The white and Hindu nationalist parties view Islamist extremism as an existential threat, and the far right in India and Europe see their ability to govern according to a common ideological agenda rooted in Islamist terrorism and the call for nationalism developing in parallel.
Kashmir between the far right and India’s government
Right-wing support for India’s move not only appears from political leaders, but according to an analysis published by Foreign Policy, support also appears in European press and media, which have gone beyond mere recognition of the abolition of Kashmir’s autonomy to promoting that Hindus are victims of ethnic cleansing in Kashmir.
In October 2019, 23 members of the European Parliament (MEPs) visited Kashmir just two months after the Indian government removed the special autonomy status in the region. Most of the MEPs belong to far-right political parties, including France’s National Rally party (formerly the National Front) and Germany’s Alternative for Germany party.
This visit was the latest example of the growing relationship between the far right in India and Europe, a relationship rooted primarily in shared hostility toward immigrants and Muslims, and articulated in similar comprehensive nationalist visions.

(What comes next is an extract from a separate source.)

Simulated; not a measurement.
{"formula": "Y5Nb2O12", "space_group": "C2/m", "property": "vacancy", "of": {"defect": "O vacancy", "charge": 0}, "method": {"name": "r²SCAN supercell, relaxed in a fixed cell", "program": "dft", "known_error": "In 25 pure metals the vacancy's energy was 0.3 eV from the measured one on average and up to 1.1 eV off, and O's in twelve oxides 0.8 eV and up to 1.9; no alloy or metallic compound was checked, and of magnetic compounds only two oxides, whose O vacancies were 0.3 and 0.9 eV too high."}, "notes": ["Only the neutral defect was calculated, though in a crystal with a gap a charged one may cost less.", "An element's sites are numbered in the order in which the structure lists them.", "The remaining notes are on the crystal's structure and ground state.", "r²SCAN can choose the wrong magnetic order, or give one to a crystal that really has none."], "caution": "The crystal's structure or ground state is in some doubt; see the notes after the results.", "values": {"formation_energy_with_its_atom_put_in_its_element_eV": null, "element_as": null, "change_of_net_moment_muB": null}, "structure": {"cell": {"a": 12.322, "b": 5.88, "c": 7.391, "beta": 107.58}, "sites": [["Y", "2a", 0, 0, 0], ["Y", "4i", 0.3021, 0, 0.1372], ["Y", "4i", 0.3095, 0, 0.6753], ["Nb", "4h", 0, 0.2369, 0.5], ["O", "4i", 0.0007, 0, 0.3043], ["O", "4i", 0.4993, 0, 0.6903], ["O", "8j", 0.1541, 0.2509, 0.074], ["O", "8j", 0.1652, 0.2652, 0.5846]], "relaxed_in": "r²SCAN", "starting_structure": "a calculated one from the Alexandria database"}, "ground_state": {"method": "r²SCAN", "program": "dft", "energy_above_hull_meV_per_atom": 17, "magnetic_order": "antiferromagnetic"}, "notes_on_the_results": {"notes": ["Its energy isn't settled. The crystal itself has a lower form, into which the defect lets it relax. With the atom put back, the supercell of 114 atoms relaxes to 5 meV per atom under the crystal, or 0.60 eV in all. There O has moved furthest, by 0.12 Å, and to within 0.1 Å the space group is P-1. It changes the moments of atoms over 5.0 Å away by up to 0.4 μB, so the supercell has left the crystal's magnetic state. In a supercell of 114 atoms that repeats every 11.3 Å, the calculation gave 6.19 eV for the vacancy on O3, against O₂ molecules. The vacancy is set against the supercell relaxed without it, which lies 0.60 eV under the undistorted crystal. The cell's net moment changed by 2.00 μB. A lone vacancy's energy in this crystal may be very different, so nothing here counts as a value. A learned potential (PET-OMat) finds the crystal itself ready to distort, as DFT does, so DFT started from the undistorted crystal. Other minima weren't looked for, and one may be lower.", "The remaining notes are on the crystal's structure and ground state.", "Where a spin is spread over several atoms, as here, the gap in r²SCAN was typically about half of HSE06's in our tests."]}, "run_times": {"this_property": ["The learned potential PET-OMat, relaxations of a supercell with a vacancy (113 atoms, 6 defect positions): 87 s on 16 vCPUs (Intel Xeon).", "r²SCAN relaxation in a fixed cell, 2 runs (113 atoms, 8 k-points, spin-polarised): 8 s (6 steps) and 9 s (10 steps) on one H100 GPU.", "r²SCAN relaxation in a fixed cell, 6 runs (8 k-points, spin-polarised): from 3.2 min (114 atoms, 8 steps) to 12 min (113 atoms, 29 steps) on 16 vCPUs (AMD EPYC), summing to 42 min.", "r²SCAN single point, 3 runs: from 62 s (38 atoms, 108 k-points, spin-polarised) to 6.5 min (113 atoms, 36 k-points, spin-polarised) on 16 vCPUs, summing to 11 min.", "r²SCAN single point (38 atoms, 24 k-points, spin-polarised): 56 s on 4 vCPUs (Intel Xeon 6975P-C).", "r²SCAN single point, 2 runs (113 atoms, 36 k-points, spin-polarised): 15 to 16 s each on one H100 GPU.", "Together these used 15 vCPU-hours and 48 s of an H100.", "Its runs, timed or not, include those on the perfect crystal, but not any shared ones behind its element's energy."]}}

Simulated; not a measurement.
{"material": "PtSSe on WSi₂N₄", "family": "stacked monolayers of unlike semiconductors", "design": {"first": "WSi2N4", "second": "PtSSe"}, "what": "The band offsets of one monolayer on another. The barrier for an electron is the second sheet's conduction edge less the first's, and for a hole the first's valence edge less the second's. Where a sheet's two faces are of different elements, the one named last faces the other sheet. A polar sheet's free structure may be given either way up. No sheet's stability was tested. Structures are Cartesian, in Å.", "method": "Each free sheet is relaxed in r²SCAN+rVV10 within its structure type, after a rough relaxation in PBEsol. Its band edges against the vacuum are HSE06's, with r²SCAN's shift by spin–orbit coupling. A slightly strained common cell, relaxed in r²SCAN+rVV10, adds the dipole that joining makes. It stands for a twisted or incommensurate stack, on which the spacing and binding depend. The sheets' mixing of states and screening of each other are left out, as are excitons, and an alloy is one ordered cell. All is in VASP, without spin polarisation.", "check_against_measurements": {"summary": "No barrier for electrons was scored against a measurement in this family. Five between dichalcogenides of Mo, W or Pt were missed by 0.07 eV on average (Baranowski 2017, Li 2021, Catanzaro 2023, Zhao 2024, Zhang 2025). The one that was found for another sheet, from MoS₂ into BN, is converted from two measurements for holes that disagree (Xing 2020, Huberich 2026), and the calculation is 1.3 eV under their mean. The barrier for holes failed its check, mostly through doubtful measurements that it missed by up to 2.8 eV, as from WSe₂ into SnS₂ (Zribi 2019). It was 0.4 to 0.5 eV too small into BN from three dichalcogenides (Ulstrup 2019, Sushko 2020, Magorrian 2022), and 0.4 too large from MoSe₂ into PbI₂ (Xiao 2020). From WS₂ into GaS it is 0.97 eV, against 0.58 for stoichiometric GaS and 0.92 for a sulphur-poor film (Lu 2021). The least change below is a guess from those misses. No binding energy was checked.", "properties": {"barrier for electrons": {"bar": "unchecked", "least_change_taken_as_resolved": "0.6 eV"}}, "failed": {"barrier for holes": "an error in a change of 1.12 eV, against a bar of 0.35 and 1.07 for predicting no change, mostly through three doubtful measurements among nine"}}, "caution": "Some of these results are doubtful; see the notes after them.", "first": {"name": "WSi2N4", "formula": "WSi2N4", "structure_type": "seven planes, like MoSi₂N₄", "edges_against_the_facing_vacuum_eV": {"r2SCAN": {"valence": -5.199, "conduction": -2.913}, "HSE06": {"valence": -5.583, "conduction": -2.824}, "HSE06_with_spin_orbit_shift": {"valence": -5.598, "conduction": -2.868}}, "edges_in_this_cell's_zone": ["Γ", "K"], "gap_eV": 2.73, "least_direct_gap_eV": 2.76, "vacuum_rise_from_far_to_facing_side_eV": 0.0, "before_relaxing": {"symbols": ["N", "Si", "N", "W", "N", "Si", "N"], "cell": [[2.9484, 0.0, 0.0], [-1.4742, 2.553389, 0.0], [0.0, 0.0, 21.318539]], "positions": [[1.4742, 0.85113, 7.0], [0.0, 1.70226, 7.643982], [0.0, 1.70226, 9.463982], [0.0, 0.0, 10.659269], [0.0, 1.70226, 11.854557], [0.0, 1.70226, 13.674557], [1.4742, 0.85113, 14.318539]]}, "relaxed": {"symbols": ["N", "Si", "N", "W", "N", "Si", "N"], "cell": [[2.895136, 0.0, 0.0], [-1.447568, 2.507261, 0.0], [0.0, 0.0, 20.969224]], "positions": [[1.447568, 0.835754, 7.0], [0.0, 1.671507, 7.492922], [0.0, 1.671507, 9.227917], [0.0, -0.0, 10.484612], [0.0, 1.671507, 11.741307], [0.0, 1.671507, 13.476302], [1.447568, 0.835754, 13.969224]]}}, "second": {"name": "PtSSe", "formula": "PtSeS", "structure_type": "octahedra, like CdI₂", "edges_against_the_facing_vacuum_eV": {"r2SCAN": {"valence": -5.9, "conduction": -4.115}, "HSE06": {"valence": -6.179, "conduction": -3.911}, "HSE06_with_spin_orbit_shift": {"valence": -6.042, "conduction": -3.931}}, "edges_in_this_cell's_zone": ["Γ", "0.45 Å⁻¹ from Γ"], "gap_eV": 2.111, "least_direct_gap_eV": 2.29, "vacuum_rise_from_far_to_facing_side_eV": -0.744, "before_relaxing": {"symbols": ["S", "Pt", "Se"], "cell": [[3.4463, 0.0, 0.0], [-1.72315, 2.984583, 0.0], [0.0, 0.0, 16.970596]], "positions": [[-0.0, 1.989722, 7.0], [0.0, 0.0, 8.359818], [1.72315, 0.994861, 9.970596]]}, "relaxed": {"symbols": ["S", "Pt", "Se"], "cell": [[3.606292, 0.0, 0.0], [-1.803146, 3.12314, 0.0], [0.0, 0.0, 16.576884]], "positions": [[-0.0, 2.082093, 7.0], [-0.0, 0.0, 8.224162], [1.803146, 1.041047, 9.576884]]}}, "alignment": "type II, with electrons in PtSSe and holes in WSi₂N₄, 1.83 eV apart", "barriers_from_first_into_second_eV": {"electron": -0.904, "hole": 0.284}, "stack": {"principal_strains": [[0.0184, 0.0184], [-0.0174, -0.0174]], "spacing_A": 3.405, "rigid_binding_meV_per_A2": 17.48, "rise_of_second_sheet_by_the_dipole_eV": 0.159, "before_relaxing": {"symbols": ["N", "Si", "N", "W", "N", "Si", "N", "N", "Si", "N", "W", "N", "Si", "N", "N", "Si", "N", "W", "N", "Si", "N", "N", "Si", "N", "W", "N", "Si", "N", "N", "Si", "N", "W", "N", "Si", "N", "N", "Si", "N", "W", "N", "Si", "N", "N", "Si", "N", "W", "N", "Si", "N", "N", "Si", "N", "W", "N", "Si", "N", "N", "Si", "N", "W", "N", "Si", "N", "N", "Si", "N", "W", "N", "Si", "N", "N", "Si", "N", "W", "N", "Si", "N", "N", "Si", "N", "W", "N", "Si", "N", "N", "Si", "N", "W", "N", "Si", "N", "S", "Pt", "Se", "S", "Pt", "Se", "S", "Pt", "Se", "S", "Pt", "Se", "S", "Pt", "Se", "S", "Pt", "Se", "S", "Pt", "Se", "S", "Pt", "Se", "S", "Pt", "Se"], "cell": [[10.630419, 0.0, 0.0], [-5.315208, 9.206213, 0.0], [0.0, 0.0, 26.678108]], "positions": [[-2.862035, 6.845645, 7.0], [-1.226586, 7.317759, 7.492922], [-1.226586, 7.317759, 9.227917], [-2.453172, 8.498043, 10.484612], [-1.226586, 7.317759, 11.741307], [-1.226586, 7.317759, 13.476302], [-2.862035, 6.845645, 13.969224], [1e-06, 6.137475, 7.0], [1.63545, 6.609589, 7.492922], [1.63545, 6.609589, 9.227917], [0.408863, 7.789872, 10.484612], [1.63545, 6.609589, 11.741307], [1.63545, 6.609589, 13.476302], [1e-06, 6.137475, 13.969224], [2.862037, 5.429305, 7.0], [4.497485, 5.901419, 7.492922], [4.497485, 5.901419, 9.227917], [3.270899, 7.081702, 10.484612], [4.497485, 5.901419, 11.741307], [4.497485, 5.901419, 13.476302], [2.862037, 5.429305, 13.969224], [5.724072, 4.721135, 7.0], [7.359521, 5.193249, 7.492922], [7.359521, 5.193249, 9.227917], [6.132935, 6.373532, 10.484612], [7.359521, 5.193249, 11.741307], [7.359521, 5.193249, 13.476302], [5.724072, 4.721135, 13.969224], [-2.04431, 4.012964, 7.0], [-0.408862, 4.485078, 7.492922], [-0.408862, 4.485078, 9.227917], [-1.635448, 5.665362, 10.484612], [-0.408862, 4.485078, 11.741307], [-0.408862, 4.485078, 13.476302], [-2.04431, 4.012964, 13.969224], [0.817725, 3.304794, 7.0], [2.453174, 3.776908, 7.492922], [2.453174, 3.776908, 9.227917], [1.226587, 4.957192, 10.484612], [2.453174, 3.776908, 11.741307], [2.453174, 3.776908, 13.476302], [0.817725, 3.304794, 13.969224], [3.679761, 2.596624, 7.0], [5.315209, 3.068738, 7.492922], [5.315209, 3.068738, 9.227917], [4.088623, 4.249021, 10.484612], [5.315209, 3.068738, 11.741307], [5.315209, 3.068738, 13.476302], [3.679761, 2.596624, 13.969224], [6.541797, 1.888454, 7.0], [8.177245, 2.360568, 7.492922], [8.177245, 2.360568, 9.227917], [6.950659, 3.540851, 10.484612], [8.177245, 2.360568, 11.741307], [8.177245, 2.360568, 13.476302], [6.541797, 1.888454, 13.969224], [9.403832, 1.180283, 7.0], [0.408862, 1.652397, 7.492922], [0.408862, 1.652397, 9.227917], [-0.817724, 2.832681, 10.484612], [0.408862, 1.652397, 11.741307], [0.408862, 1.652397, 13.476302], [9.403832, 1.180283, 13.969224], [1.635449, 0.472113, 7.0], [3.270898, 0.944227, 7.492922], [3.270898, 0.944227, 9.227917], [2.044312, 2.124511, 10.484612], [3.270898, 0.944227, 11.741307], [3.270898, 0.944227, 13.476302], [1.635449, 0.472113, 13.969224], [-0.817723, 8.970156, 7.0], [6.132934, 0.236057, 7.492922], [6.132934, 0.236057, 9.227917], [4.906347, 1.41634, 10.484612], [6.132934, 0.236057, 11.741307], [6.132934, 0.236057, 13.476302], [-0.817723, 8.970156, 13.969224], [2.044313, 8.261986, 7.0], [3.679761, 8.7341, 7.492922], [3.679761, 8.7341, 9.227917], [7.768383, 0.70817, 10.484612], [3.679761, 8.7341, 11.741307], [3.679761, 8.7341, 13.476302], [2.044313, 8.261986, 13.969224], [4.906348, 7.553816, 7.0], [-4.088622, 8.025929, 7.492922], [-4.088622, 8.025929, 9.227917], [0.0, 0.0, 10.484612], [-4.088622, 8.025929, 11.741307], [-4.088622, 8.025929, 13.476302], [4.906348, 7.553816, 13.969224], [-1.461736, 5.284563, 19.678108], [-3.233472, 6.307475, 18.453946], [7.396947, 4.26165, 17.101224], [2.081737, 5.284563, 19.678108], [0.310001, 6.307475, 18.453946], [0.310001, 4.26165, 17.101224], [5.62521, 5.284563, 19.678108], [3.853474, 6.307475, 18.453946], [3.853474, 4.26165, 17.101224], [0.31, 2.215825, 19.678108], [-1.461736, 3.238738, 18.453946], [9.168683, 1.192912, 17.101224], [3.853473, 2.215825, 19.678108], [2.081737, 3.238738, 18.453946], [2.081737, 1.192912, 17.101224], [7.396946, 2.215825, 19.678108], [5.62521, 3.238738, 18.453946], [5.62521, 1.192912, 17.101224], [-3.233472, 8.353301, 19.678108], [0.31, 0.17, 18.453946], [5.625211, 7.330388, 17.101224], [0.310001, 8.353301, 19.678108], [3.853473, 0.17, 18.453946], [-1.461735, 7.330388, 17.101224], [3.853474, 8.353301, 19.678108], [7.396946, 0.17, 18.453946], [2.081738, 7.330388, 17.101224]]}, "relaxed": {"symbols": ["N", "Si", "N", "W", "N", "Si", "N", "N", "Si", "N", "W", "N", "Si", "N", "N", "Si", "N", "W", "N", "Si", "N", "N", "Si", "N", "W", "N", "Si", "N", "N", "Si", "N", "W", "N", "Si", "N", "N", "Si", "N", "W", "N", "Si", "N", "N", "Si", "N", "W", "N", "Si", "N", "N", "Si", "N", "W", "N", "Si", "N", "N", "Si", "N", "W", "N", "Si", "N", "N", "Si", "N", "W", "N", "Si", "N", "N", "Si", "N", "W", "N", "Si", "N", "N", "Si", "N", "W", "N", "Si", "N", "N", "Si", "N", "W", "N", "Si", "N", "S", "Pt", "Se", "S", "Pt", "Se", "S", "Pt", "Se", "S", "Pt", "Se", "S", "Pt", "Se", "S", "Pt", "Se", "S", "Pt", "Se", "S", "Pt", "Se", "S", "Pt", "Se"], "cell": [[10.630419, 0.0, 0.0], [-5.315208, 9.206213, 0.0], [0.0, 0.0, 26.959677]], "positions": [[-2.861967, 6.844672, 7.000499], [-1.226765, 7.317159, 7.473493], [-1.226682, 7.317823, 9.213], [-2.453391, 8.498071, 10.454053], [-1.226882, 7.317774, 11.698628], [-1.227505, 7.317131, 13.438026], [-2.865093, 6.843611, 13.908273], [-0.000101, 6.137504, 7.000831], [1.635003, 6.609982, 7.473114], [1.635238, 6.609579, 9.212418], [0.408493, 7.790062, 10.454481], [1.635461, 6.610024, 11.696223], [1.634909, 6.611911, 13.43434], [0.000886, 6.137617, 13.909597], [2.861174, 5.429308, 7.000843], [4.496588, 5.901111, 7.472813], [4.498063, 5.90118, 9.21198], [3.271134, 7.081422, 10.452606], [4.49714, 5.900513, 11.69469], [4.49483, 5.901195, 13.432693], [2.85984, 5.42995, 13.907894], [5.723236, 4.720765, 7.000729], [7.358882, 5.192821, 7.47312], [7.359683, 5.193297, 9.212529], [6.132939, 6.373382, 10.453283], [7.359188, 5.192531, 11.696611], [7.35885, 5.191643, 13.435128], [5.722077, 4.721819, 13.909059], [-2.043917, 4.013721, 7.000853], [-0.408352, 4.485293, 7.473203], [-0.408887, 4.485498, 9.212472], [-1.635339, 5.665465, 10.454835], [-0.407504, 4.48511, 11.696404], [-0.405739, 4.48453, 13.434422], [-2.040796, 4.012824, 13.905228], [0.818425, 3.305315, 7.000533], [2.453837, 3.776536, 7.472964], [2.453381, 3.776991, 9.212206], [1.226877, 4.957325, 10.454035], [2.454217, 3.776856, 11.695778], [2.454973, 3.775945, 13.433695], [0.821041, 3.300711, 13.903712], [3.680401, 2.595887, 7.000804], [5.315179, 3.068668, 7.473244], [5.315099, 3.068784, 9.212331], [4.088951, 4.248755, 10.453471], [5.314896, 3.069112, 11.696424], [5.315549, 3.069505, 13.434912], [3.680876, 2.594606, 13.909247], [6.541911, 1.889272, 7.000684], [8.177423, 2.361498, 7.472483], [8.176896, 2.360523, 9.211457], [6.950266, 3.540994, 10.453301], [8.177089, 2.361301, 11.692052], [8.179724, 2.36237, 13.429148], [6.545121, 1.892376, 13.904655], [9.403829, 1.181045, 7.0], [0.409687, 1.652222, 7.471807], [0.408967, 1.652652, 9.210681], [-0.817633, 2.832651, 10.45241], [0.409664, 1.652091, 11.691253], [0.410826, 1.650621, 13.427469], [9.405776, 1.180893, 13.892991], [1.636075, 0.471577, 7.000268], [3.271522, 0.943454, 7.472996], [3.270646, 0.944324, 9.212201], [2.04423, 2.124666, 10.452563], [3.270855, 0.944651, 11.695631], [3.270842, 0.942552, 13.433883], [1.63373, 0.468185, 13.90008], [-0.81741, 8.969303, 7.000989], [6.132821, 0.236739, 7.472849], [6.132359, 0.236099, 9.212093], [4.906032, 1.416946, 10.453627], [6.131996, 0.237406, 11.694926], [6.132467, 0.239745, 13.432557], [-0.817371, 8.97067, 13.90911], [2.043424, 8.262353, 7.000235], [3.67945, 8.734848, 7.471664], [3.679457, 8.733653, 9.210453], [7.768118, 0.708029, 10.451711], [3.679463, 8.734075, 11.690526], [3.678169, 8.736135, 13.426153], [2.04361, 8.267288, 13.90099], [4.905713, 7.553396, 7.000195], [-4.089142, 8.025215, 7.472173], [-4.088039, 8.025489, 9.211374], [0.000181, -0.000306, 10.451539], [-4.089199, 8.025028, 11.69375], [-4.091313, 8.02317, 13.430797], [4.901037, 7.554562, 13.898749], [-1.459885, 5.284404, 19.958881], [-3.231579, 6.308032, 18.703168], [7.395909, 4.262852, 17.30862], [2.083349, 5.28628, 19.956155], [0.309481, 6.306844, 18.703375], [0.307964, 4.265638, 17.308518], [5.62617, 5.284758, 19.956725], [3.854977, 6.306046, 18.700078], [3.854777, 4.260484, 17.307295], [0.309116, 2.217299, 19.957782], [-1.462322, 3.240383, 18.701789], [9.165353, 1.193134, 17.313905], [3.852523, 2.216341, 19.957548], [2.081658, 3.239215, 18.702027], [2.082919, 1.196242, 17.312207], [7.396486, 2.215233, 19.956864], [5.624905, 3.239585, 18.700971], [5.621203, 1.190477, 17.310137], [-3.23348, 8.352077, 19.959677], [0.31065, 0.170235, 18.70358], [5.63181, 7.329541, 17.310534], [0.309545, 8.35241, 19.956457], [3.85331, 0.169817, 18.703696], [-1.460188, 7.330745, 17.308143], [3.853662, 8.352183, 19.95503], [7.395322, 0.168929, 18.702306], [2.080908, 7.325162, 17.310432]]}}, "notes_on_the_results": {"warnings": ["One barrier is too near zero for this method to settle the type of alignment."]}, "run_times": ["r²SCAN+rVV10 relaxation of a free sheet in VASP, on 11×11 k-points (7 atoms): 219 s on 16 vCPUs (AMD EPYC).", "r²SCAN and HSE06 bands of a free sheet in VASP, on 18×18 k-points, 2 runs (3 to 7 atoms): 274 to 476 s each on 16 vCPUs (AMD EPYC, Intel Xeon).", "r²SCAN bands of a free sheet with spin–orbit coupling in VASP, on 36×36 k-points, 2 runs (3 to 7 atoms): 374 to 925 s each on 16 vCPUs (AMD EPYC, Intel Xeon).", "r²SCAN+rVV10 relaxation of a free sheet in VASP, on 9×9 k-points (3 atoms): 334 s on 16 vCPUs (Intel Xeon).", "r²SCAN+rVV10 search for the stack's spacing in VASP, on 2×2 k-points (118 atoms): 925 s on 60 vCPUs (Intel Xeon).", "r²SCAN+rVV10 relaxation of the stack in VASP, on 2×2 k-points (118 atoms): 1,427 s on 60 vCPUs (Intel Xeon).", "r²SCAN+rVV10 energy and dipole of the stack in VASP, on 2×2 k-points (118 atoms): 800 s on 60 vCPUs (AMD EPYC).", "r²SCAN+rVV10 energy and dipole of the stack's lower sheet in VASP, on 2×2 k-points (91 atoms): 415 s on 60 vCPUs (Intel Xeon).", "r²SCAN+rVV10 energy and dipole of the stack's upper sheet in VASP, on 2×2 k-points (27 atoms): 585 s on 60 vCPUs (Intel Xeon)."]}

With the rise of far-right populism in India and in many European democracies, the far-right agenda has become increasingly natural and part of the prevailing political discourse.
Right-wing populist leaders in India are appearing relatively recently. In the 1930s, Hindu nationalists collaborated with key figures in fascist Italy and Nazi Germany to help advance their right-wing extremist projects.
Analyses of India’s far right indicate that Indian nationalists must properly consolidate and fight for victory and that European and Indian resistance movements must learn from each other and cooperate as much as possible, based on a convergence of interests.
The European delegation’s visit to India and its meeting with Modi demonstrate that the rapprochement is deeply rooted, after the members of the European delegation saw maps of the supposed terrorist training camps in Pakistan, where attacks were allegedly planned in Kashmir.
After that visit, several members of the European Parliament, including far-right Czech MEP Tomáš Zdechovský, used social media to share their experience in meeting the Indian prime minister and to support the Indian government’s policy in Kashmir, which they described as its “war against terrorists.”